TSM Global is a very low profile company but they have very respectable clients.
What a pity that Proton is not buying from them? A-hem! If the Japanese can buy and recognized their outstanding quality, delivery and service, why Proton is not buying from them, again may I ask?
Don't get cynical too fast, they invested RM 30 mln last year to expand their Tapah operations, which is very close to Proton City Tanjong Malim -- breaking into Proton finally??
TSM Global basically invested in several companies that are in wiring harness business for automotive industry. Their subsidiaries are J.K Wire Harness(60%) and J.K Sumi Wire Harness(60%) and a rather odd fit wholly owned TSM Wellness, basically a fitness company operating in Klang area. They invested about 15% interest in a company in China way back in 1993 -- Fujian J.K. Wiring Systems. They have got a very credible partner, Sumitomo, of which is a big Japanese multinational. This joint venture relationship has been forged since 1983.
It has a market capitalization of about RM 105 mln (54 mln shares @ $ 1.95 quoted price).

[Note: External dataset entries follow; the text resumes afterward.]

Si -2.65 10.711 0.689
Si 5.958 10.711 0.689
Si -1.782 5.957 0.911
Si -1.782 14.565 0.911
Si -3.616 7.392 1.307
Si 4.992 7.391 1.307
Si -7.922 8.695 1.305
Si 0.686 8.695 1.306
Si -5.45 5.955 1.698
Si 3.159 5.955 1.698
Si -4.583 10.708 1.921
Si 4.025 10.708 1.922
Si -0.912 1.557 2.189
Si -0.913 10.165 2.191
Si 0.24 3.517 2.429
Si 0.24 12.125 2.43
Si -6.942 7.289 2.924
Si 1.666 7.289 2.924
Si -1.319 5.189 3.047
Si -1.32 13.798 3.047
Si 3.607 4.065 3.058
Si -3.727 8.907 3.14
Si 4.881 8.906 3.14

Their margins have been very stable despite of crazy Japanese Yen in the last year. Gross margin has been hanging around 23%, is okay for a manufacturing company. Though serving their customers in heavy industry, the company is not really in a capital intensive business, depreciation/revenue around 4% only. The issue with this company is they already own a substantial market share. I was not sure whether they are doing any business with Proton which has about 26% market share, top line growth is a concern here. It will be a stretch for revenue to go up to about 370 mln(from present 230-250 mln). Beyond that they must go for regional expansion.
Assuming they did grow to about 370 mln revenue, EPS is roughly about $ 0.53 (370 * 13% Net income * 60% goes to equity holders of parent)/54 mln shares. Typical PE multiple for manufacturing is about 6 - 7 times, so I will value the company between $ 3.18 to $ 3.71 / share.
From discounted cash flow perspective, if we discount the cash flow of RM 250 mln at 10% discount based on 5% growth model for the next 10 years and 3% terminal growth, the company worth $ 4.81/share.
Assuming the company takes about 4 - 5 years to achieve our target, the company has a potential market capitalization growth from $ 100 mln to $ 170 mln - 260 mln. So it has a potential appreciation of 15-20% p.a. over the next few years.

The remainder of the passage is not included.